Process: While no two relationships develop in the exact same way, mentoring relationships tend to follow four stages: Preparing, Negotiation, Enabling Growth, Coming to Closure. Understanding these stages helps all parties develop more realistic expectations prior to entering the relationship. It’s important to note that, in real life, two people don’t often neatly progress through relationship stages. They may skip steps, move backward or frequently flip-flop between two stages. There is no timeline for when relationships should progress–matches need to move at a rate that is comfortable for the mentor and mentee
The Four Stages to the Mentoring Process
1. Preparing Stage:
Getting Ready The preparing phase is a discovery process where the mentor and mentee take time to set the tone for the relationship by engaging in conversation, getting to know each other, and understanding each other’s contexts. Clarity about both expectation and role is essential in establishing a productive mentoring relationship.
2. Negotiation Stage:
Establishing Agreements Negotiation is the business phase of the relationship and the time when mentor and mentee come to an agreement on learning goals and defining the content and process of the relationship. Mentor and mentee should have a conversation about what the student hopes to gain from the relationship, as well as areas of interest and defining goals for the mentorship. In addition to establishing goals, it is important to agree to boundaries about availability, topics for discussion, etc.
3. Enabling Growth:
Facilitating Learning This is the longest stage of a mentoring relationship as it is where most of the work occurs. The mentor and mentee talk on a regular basis. Program staff are also available to assist as needed.

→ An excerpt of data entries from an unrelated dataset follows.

* rock-salt calcium monoselenide, +3% uniaxial strain along [001]: GW (G0W0 from PBE) calculated smallest direct gap 4.616 eV; vs experimental value: unstrained CaSe (Fm-3m): smallest direct gap 4.9 eV (at an unstated temperature)
* D019 Ti3Ga in P63/mmc: PET-OMAD-S (machine-learned potential) Hill shear modulus 57.84 GPa, Hill Young's modulus E$_{H}$ 150.9 GPa, elastic stiffness c11 202.6 GPa, elastic stiffness c12 122.8 GPa, elastic stiffness c13 74.23 GPa, elastic stiffness c33 213.3 GPa
* L12 Pd$_{3}$La in #221, -3.6% biaxial strain in the (001) plane, other dimensions held: r2SCAN meta-GGA ρ$_{0}$ × λ (∥ c) 17.84 10⁻¹⁶ Ω m², E$_{strained}$ − E$_{unstrained}$ 43.76 meV per atom, ⟨σ$_{∥}$⟩ (tension positive) -11.66 GPa
* potassium fluoride (KF) in #225, at 10 GPa: LDA (VWN) calculated smallest direct gap 7.048 eV; vs experimental value: KF (rocksalt, Fm-3m) at ambient pressure: band gap 10.9 eV (80 K, direct, Γ15(3/2)-Γ1 interband threshold, optical absorption)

Calculated properties

EuMg2As2 (P-3m1) by PBE => E<sub>f</sub> -1.0 eV/atom
CsCrF<sub>3</sub> (C2/c) by r2SCAN+U+rVV10 => max. atomic moment 3.03 Bohr magnetons, J<sub>s</sub> 0.00 T, FM stabilisation energy against the most favourable competing order -43 meV per magnetic atom
BaAgP (P-6m2) by r2SCAN+rVV10 => calculated E<sub>g</sub>^dir 1.01 eV
Rb<sub>3</sub>MnO<sub>3</sub> (C2/m), double counting: following, kelvin: 600 by PBEsol+DMFT at 600 K => magnetic-ion share of the DOS at whichever edge of that gap has the smaller share 60 %
K<sub>2</sub>Ga<sub>2</sub>Pb (I4/mmm) by r2SCAN => atomic volume 33 A^3/atom
EuS3 (P-421m) by r2SCAN+D3 => E<sub>f</sub> -1.2 eV/atom
RbLuO<sub>2</sub> (R-3m) by r2SCAN => atomic volume 16 A^3/atom [experiment: volume 15.98 Å³/atom (diffraction)]
ellisite (Tl<sub>3</sub>AsS<sub>3</sub>) by HSE06 => calculated E<sub>g</sub>^dir 1.75 eV
RhPtGe (P-62m) by r2SCAN => G 35 GPa, Young's modulus E 98 GPa
MgSn<sub>2</sub>(BO<sub>3</sub>)<sub>2</sub> (R-3) by r2SCAN+rVV10 => D<sub>calc</sub> 4.25 g cm⁻³, E<sub>hull</sub> (compound itself excluded from the hull) 33 meV/atom, cohesive energy (E<sub>coh</sub>) 5.80 eV/atom
LiScTiO<sub>4</sub> (Cmcm) by HSE06 => calculated VBM–CBM gap 5.1 eV
La5FePb3 (P63/mcm) by r2SCAN => atomic volume 33 A^3/atom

First-principles data

crystal, symmetry, system, theory, remark, "binding energy to the dislocation (positive if they attract, Fermi level 0.09 eV above the valence band) [eV]", "binding energy to the dislocation (positive if they attract, Fermi level 0.97 eV above the valence band) [eV]"
Si, Fd-3m, "Zn interstitial at the 90° Shockley partial dislocation, Burgers vector 1/6⟨112⟩, line along ⟨110⟩, glide plane (111), core structure: glide set, with the double-period reconstruction, one defect per 15.4 Å of line", HSE06 on r2SCAN geometries, the same calculation in r2SCAN missed its lab check, 0.63, 1.29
Calculated properties

## C18H14N2O4 (P-1, no. 2)
r2SCAN results
r2SCAN band gap without spin-orbit coupling: 3.31 eV

## cubic perovskite CsF3Hg (Pm-3m, no. 221)
r2SCAN results
r2SCAN band gap without spin-orbit coupling: 1.23 eV

## Ag2CeCl8Pb (P2/m, no. 10)
r2SCAN results
r2SCAN band gap without spin-orbit coupling: 0.31 eV

## SrGeS3 (C2/m)
r2SCAN results
r2SCAN band gap without spin-orbit coupling: 2.30 eV

## BaF6Sr2 (I4/mmm, no. 139)
r2SCAN results
r2SCAN band gap without spin-orbit coupling: 7.26 eV

## C4H7N5O2 (P2_1/c, no. 14)
r2SCAN results
r2SCAN band gap without spin-orbit coupling: 4.11 eV

## AsCr2HK2O10 (P3_221, no. 154)
r2SCAN results
r2SCAN band gap without spin-orbit coupling: 3.12 eV

## C30H26F8N4O2 (P-1, no. 2)
r2SCAN results
r2SCAN band gap without spin-orbit coupling: 3.48 eV

## C15H12BrClN2O3 (Cc, no. 9)
r2SCAN results
r2SCAN band gap without spin-orbit coupling: 2.53 eV

## F5HgMgNa (C2/c, no. 15)
r2SCAN results
r2SCAN band gap without spin-orbit coupling: 3.17 eV

## CF5La3 (C2/c, no. 15)
r2SCAN results
r2SCAN band gap without spin-orbit coupling: 2.45 eV

## In3KS5 (C2/m, no. 12)
r2SCAN results
r2SCAN band gap without spin-orbit coupling: 2.01 eV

Computed values

C2Cl4N3P [Cmcm], -1% uniaxial strain along [001] by r2SCAN+rVV10 → volume 18.8 Å³/atom
Co7Rh2Ru3 [P3m1, trigonal] by PET-OMat-S (machine-learned potential) → volume 12.3 Å³/atom
Sn2MoS4Se2 [C2/m, monoclinic], ε_biax = -1% in the (001) plane by r2SCAN+rVV10 → cell length a 19.29 Å, b 3.559 Å, cell parameter along the c axis 5.956 Å, crystallographic density D_x 5.033 g cm⁻³, mean NN distance 2.529 Å, minimum first-shell coordination distance d_min of Se 2.593 Å
UIr [P21/c], +3% uniaxial strain along [010] by PBEsol → volume 19.7 Å³/atom [measured: unstrained UIr (P21): volume 20.57 Å³/atom (diffraction)]
CuAu-type InCuS2 by r2SCAN → directional harmonic mean hole mass ⟨1/m_h*⟩⁻¹ 0.235 m₀, median of the optical transition energies 4.542 eV [measured: InCuS2 (roquesite, I-42d): hole mass 1.3 m_e (Hall effect)]
Pb2BaTe3 [P-3m1, trigonal], (0001)-plane biaxial strain: +1%, cell clamped out of plane by GW (G₀W₀@HSE06) → computed direct band gap 1.967 eV, median of the optical transition energies 3.566 eV
MoAs2 [Cmc21], -2% biaxial strain in the (001) plane by SCAN → density of states N(E) averaged over approximately E_F ± 0.2 eV 0.154 states/eV per atom
Li4CaP2 [R-3m, rhombohedral] by HSE06 (remark: doubtful: it includes the strain energy of another functional's geometry) → E_f -0.92 eV atom⁻¹
Sc3GaN3As [P3m1, trigonal] by HSE06 (remark: doubtful: it includes the strain energy of another functional's geometry) → E_f -1.12 eV atom⁻¹
hexagonal HgO, ε_biax = +1.5% in the (10-10) plane by HSE06+D3 → m_e* 1.15 m₀
W3Mo4 [Fmm2] by PBEsol+DMFT → largest persistent d-electron local moment in the paramagnet 0.109 Bohr magnetons, largest equal-time local magnetic moment of any d shell 1.751 Bohr magnetons, quasiparticle mass renormalisation 1.065
Rh2PbS6 [P-31m, trigonal] by PBEsol → density of states N(E) averaged over approximately E_F ± 0.2 eV 0.522 states/eV per atom, Hill shear modulus 30.22 GPa, isotropic Young's modulus in the Voigt–Reuss–Hill (VRH) scheme 81.51 GPa, elastic constant C11 148.0 GPa, elastic constant C12 96.21 GPa, elastic constant C13 61.19 GPa
Co4FeCr3 [Fmm2, orthorhombic] by PBEsol → volume 10.2 Å³/atom
LiScZrCoCu2Al3 [Pm] by r2SCAN → bulk modulus B_0 98 GPa
BiLuBa2O6 [C2/m, monoclinic] by r2SCAN (remark: doubtful) → directional harmonic mean hole mass ⟨1/m_h*⟩⁻¹ 1.031 m₀
MoTaSeTe3 [P3m1] by SOGGA (remark: doubtful: it includes the strain energy of another functional's geometry) → E_f -0.39 eV atom⁻¹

At the DFT (r2SCAN) level, Sb-121 Mossbauer data on PtPd₈Sb₂ (C2/m, #12) shows a Sb isomer shift δ (vs. InSb) of 1.12 mm/s, a quadrupole coupling eQV_zz at the Sb site of -3.71 mm/s, an electric field gradient (EFG) V_zz at antimony nuclei of 8.46 ×10²¹ V/m² and a η of the EFG at Sb of 0.88. According to r2SCAN+rVV10, Sb-121 Mossbauer data on Y₄SbTe₃ (I4/mmm, #139) has a Sb isomer shift δ (vs. InSb) of 1.78 mm/s, a quadrupole coupling eQV_zz at the Sb site of 1.64 mm/s, an electric field gradient (EFG) V_zz at antimony nuclei of -3.75 ×10²¹ V/m² and a η of the EFG at Sb of 0.00. According to DFT (r2SCAN), the 121Sb Mössbauer spectrum of Ba2GaSbO6 (Fm-3m) has a Sb isomer shift δ (vs. InSb) of 8.11 mm/s and a quadrupole coupling eQV_zz at the Sb site of 0.00 mm/s. According to r2SCAN+rVV10, Sb-121 Mossbauer data on Sn₄Sb₂P (R3̄m, #166) has a Sb isomer shift δ (vs. InSb) of -0.75 mm/s, a quadrupole coupling eQV_zz at the Sb site of -1.24 mm/s, an electric field gradient (EFG) V_zz at antimony nuclei of 2.84 ×10²¹ V/m² and a η of the EFG at Sb of 0.00. At the r2SCAN+rVV10 level, Sb-121 Mossbauer data on HgRb₂Cs₂Sb₂ (R3̄m, #166) shows a Sb isomer shift δ (vs. InSb) of 0.39 mm/s, a quadrupole coupling eQV_zz at the Sb site of -9.75 mm/s, an electric field gradient (EFG) V_zz at antimony nuclei of 22.2 ×10²¹ V/m² and a η of the EFG at Sb of 0.00. According to r2SCAN+rVV10, Sb-121 Mossbauer data on ZnSrSb (C2/m, #12) has a Sb isomer shift δ (vs. InSb) of 1.08 mm/s, a quadrupole coupling eQV_zz at the Sb site of -3.24 mm/s, an electric field gradient (EFG) V_zz at antimony nuclei of 7.38 ×10²¹ V/m² and a η of the EFG at Sb of 0.41. According to r2SCAN+rVV10, Sb-121 Mossbauer data on NaRbCsSb (P3̄m1, #164) has a Sb isomer shift δ (vs. InSb) of 0.95 mm/s, a quadrupole coupling eQV_zz at the Sb site of 0.79 mm/s, an electric field gradient (EFG) V_zz at antimony nuclei of -1.79 ×10²¹ V/m² and a η of the EFG at Sb of 0.00. At the r2SCAN+rVV10 level, Sb-121 Mossbauer data on SnSbSe₃ (P2₁/m, #11) shows a Sb isomer shift δ (vs. InSb) of -6.62 mm/s, a quadrupole coupling eQV_zz at the Sb site of 0.85 mm/s, an electric field gradient (EFG) V_zz at antimony nuclei of -1.95 ×10²¹ V/m² and a η of the EFG at Sb of 0.86. According to DFT (r2SCAN), Sb-121 Mossbauer data on PbSbO₂Cl (Cmcm, #63) has a Sb isomer shift δ (vs. InSb) of -4.12 mm/s, a quadrupole coupling eQV_zz at the Sb site of 12.67 mm/s, an electric field gradient (EFG) V_zz at antimony nuclei of -28.9 ×10²¹ V/m² and a η of the EFG at Sb of 0.20. At the DFT (r2SCAN) level, the 121Sb Mössbauer spectrum of CuMnSbO6 (P42nm) shows a Sb isomer shift δ (vs. InSb) of 7.98 mm/s, a quadrupole coupling eQV_zz at the Sb site of 2.48 mm/s, an electric field gradient (EFG) V_zz at antimony nuclei of -5.66 ×10²¹ V/m² and a η of the EFG at Sb of 0.16. At the DFT (r2SCAN) level, Sb-121 Mossbauer data on SnPd₆Ba₂Sb (C2/m, #12) shows a Sb isomer shift δ (vs. InSb) of 2.18 mm/s, a quadrupole coupling eQV_zz at the Sb site of -4.15 mm/s, an electric field gradient (EFG) V_zz at antimony nuclei of 9.47 ×10²¹ V/m² and a η of the EFG at Sb of 0.54. At the r2SCAN+rVV10 level, the 121Sb Mössbauer spectrum of SrScSb (P4/nmm) shows a Sb isomer shift δ (vs. InSb) of 1.75 mm/s, a quadrupole coupling eQV_zz at the Sb site of -1.73 mm/s, an electric field gradient (EFG) V_zz at antimony nuclei of 3.94 ×10²¹ V/m² and a η of the EFG at Sb of 0.00.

4. Coming to Closure Stage:
Looking back, Moving forward Coming to closure is much more than simply marking the end of the mentoring relationship, it is an opportunity for the mentor and mentee to recognize and celebrate what they have learned and accomplished. It’s a time to discuss next steps in the student’s career path, future growth opportunities with TRA, and to harvest the learning to other relationships and situations.